Lead Bullet Analysis
From the 1960s to the early 2000s, the FBI crime laboratory used comparative lead bullet analysis to tie suspected criminals to crime scenes. At a certain point in time, the FBI had the only lab conducting such analysis. In 2004, research conducted by the National Academy of Sciences showed the “science” behind lead bullet analysis relied upon for nearly 40 years was extremely flawed and had no scientific basis or support. As a result, in 2005, the FBI stopped using these tests, and uncovering the flaws of this science led to the discovery of wrongful convictions.
Lead Bullet Analysis in Investigations
The theory behind lead bullet analysis was that bullets coming from the same box of ammunition would be coming from the same factory and would be manufactured at the same time, under similar conditions, and with the same lead composition present; all the bullets in a box, therefore, would have the same chemical makeup. Bullets from different boxes would have different lead compositions. The theory was that if a bullet from the crime scene had the same lead composition as a bullet from a box of bullets owned by a suspect, there was physical evidence linking the suspect to the crime scene.
What We Know Now
The conclusion of the National Academy of Sciences, after a thorough review of the state of the research, was that there was is no evidence to support the theories behind lead bullet analysis. Bullets from the same box may not necessarily have the same chemical makeup. Furthermore, bullets from different boxes – and different factories – may have the same chemical makeup. In addition, the FBI lab was overstating bullet matches even though there were differences in the measurements. This makes lead bullet analysis extremely unreliable, despite having been used for 40 years to convict many people. Analysis by the FBI lab was used as prosecution evidence in almost 2,500 cases.

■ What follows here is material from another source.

{"compound": "ScSbSeTe2", "system": "sheet", "method": "PBE", "remark": "doubtful", "ionization energy [eV]": 5.7}
{"compound": "GeBi2Te4", "system": "sheet, +1.6% uniaxial strain in its plane, at right angles to a shortest lattice vector", "method": "HSE06@PBE", "ionization energy [eV]": 5.5}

In 2007, the Washington Post and CBS’ 60 Minutes collaborated on an investigative report examining the FBI’s use of the bullet lead analysis and their decision to stop using that method. The report found that the FBI first became concerned about the science after conducting a study in 1991, more than 20 years before they quit performing the tests. While the study supported the accuracy and reliability of the science, two warning signs stood out. First, the exact same lead composition was found in boxes of bullets manufactured months apart. Second, bullets in the same box often had different lead compositions. This meant that each box of bullets did not necessarily have a unique lead composition. The FBI now discredits any testimony where the analyst testified that all matching bullets had to have come from the same box.

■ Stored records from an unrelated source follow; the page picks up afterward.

DFT results

r²SCAN predicts that hexagonal AlN (P6122, No. 178) has a net magnetization of 0.00 μB/atom.
r2SCAN+rVV10 gives orthorhombic Ac3GeSe2 (Immm, No. 71) a net magnetization of 0.00 μB/atom.
r²SCAN predicts that monoclinic Bi2Sr2O5 (P21/m, No. 11) has a net magnetization of 0.00 μB/atom.
r²SCAN predicts that hexagonal CrTmS3 (P6322, No. 182) (remark: 4f moments left out) has a net magnetization of 0.00 μB/atom.
r2SCAN+rVV10 predicts that orthorhombic LiSiB6 (Cmce, No. 64) has a net magnetization of 0.00 μB/atom.
r²SCAN gives CaCdHf2O6 (R3) a net magnetization of 0.00 μB/atom.
HSE predicts that tetragonal Nb3TaB4O16 (P-4m2, No. 115) has a net magnetization of 0.00 μB/atom.
r²SCAN gives HfZr5C6 (C2/m) a net magnetization of 0.00 μB/atom.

In addition, the Post reported that a former FBI scientist began challenging the science. After retiring, the scientist conducted his own tests and found the science to be unreliable. He then began testifying as a defense expert where FBI bullet matching theory was being used.

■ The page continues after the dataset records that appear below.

First-principles data

crystal & case & functional & remark & log10 of the fractional coverage of physisorbed or chemisorbed intact molecules in equilibrium with the gas at 250 °C, not counting reactions \\
\hline
a-SiO2 (4.1 OH/nm²) & RuO4 adsorbed on a full inhibitor layer of HCOOH (bound by HCOOH + OH* → CHO2* + H2O; 4.1 per nm²), less one molecule per cell,, at a gas pressure of 10 Pa, in a 1.45 nm² simulation cell & transition-state theory on optB88-vdW//r2SCAN+rVV10 & not checked against measurements; one patch of a glass that a learned potential made; the slab has a lower form; with estimated vibrations & -5.0 \\
amorphous Si3N4 surface with 4.3 NH2 nm⁻² and 4.3 NH nm⁻² & RuO4 adsorbed on a full inhibitor layer of hexafluoroacetylacetone (enol) (bound by Hhfac + NH2* → C5HO2F6* + NH3; 1.7 per nm²), less one molecule per cell,, at a gas pressure of 10 Pa, in a 1.16 nm² simulation cell & transition-state theory on optB88-vdW//r2SCAN+rVV10 & not checked against measurements; one patch of a glass that a learned potential made; the slab has a lower form; with estimated vibrations & -4.0 \\
clean tungsten (110) surface & (cyclopentadienyl)tris(dimethylamido)hafnium adsorbed on a full inhibitor layer of butanoic acid (bound by nPrCOOH → C4H7O* + O* + ½ H2; 4.0 per nm²), at a gas pressure of 10 Pa, in a 1.48 nm² simulation cell & transition-state theory on rev-vdW-DF2//r2SCAN+rVV10 & not checked against measurements; with estimated vibrations & -7.7 \\
clean ruthenium (0001) surface & tetrakis(tert-butoxo)hafnium adsorbed on a full inhibitor layer of trimethoxy(propyl)silane (bound by Si(nPr)(OMe)3 → SiC6H15O3* + ½ H2; 1.9 per nm²), less one molecule per cell,, at a gas pressure of 10 Pa, in a 1.57 nm² simulation cell & transition-state theory on optB88-vdW//r2SCAN+rVV10 & not checked against measurements; with estimated vibrations & -3.1 \\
compound, symmetry, method, theoretical smallest direct gap [eV], expt.
WSSe, Cm, vdW-DF-cx, 1.389, "WSSe (alloy, P63/mmc): optical gap 1.77 eV (1 layer, micro-photoluminescence peak)"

Simulation summary

- Co₃Pd [P-3m1]: MEAM (force field) cell volume per atom 12.2 Å³/atom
formula, space group, case, method, result
MgHfSi2O7, #5, "gallium replacing silicon, 1 out of 6", GGA-PBE, ΔE_sub 5.31 eV
PdCd3, #221, -, DFT-LDA, average Fermi velocity 11.66 10⁵ m/s
ReO3-type aluminium fluoride, -, "neutral interstitial fluorine, 32-atom simulation cell", GGA-PBE, maximum change in position of a host atom 0.034 Å
cesium tetrabromoaluminate (001) surface, #62, 10.3-Å-thick slab, PET-OMAD-S+D3(BJ) (machine-learned potential), surface energy σ 0.16 J m-2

The Life-Changing Consequences of Bad Science
The unfortunate consequence of unreliable science is its use to wrongfully convict innocent persons. During its review, the FBI uncovered several cases where convictions were tainted by expert testimony that lead analysis connected the defendant to the crime.
The history of bullet lead analysis shows how science must continually be the subject of research studies as to its reliability and accuracy. This is the only way to prevent wrongful convictions from continuing.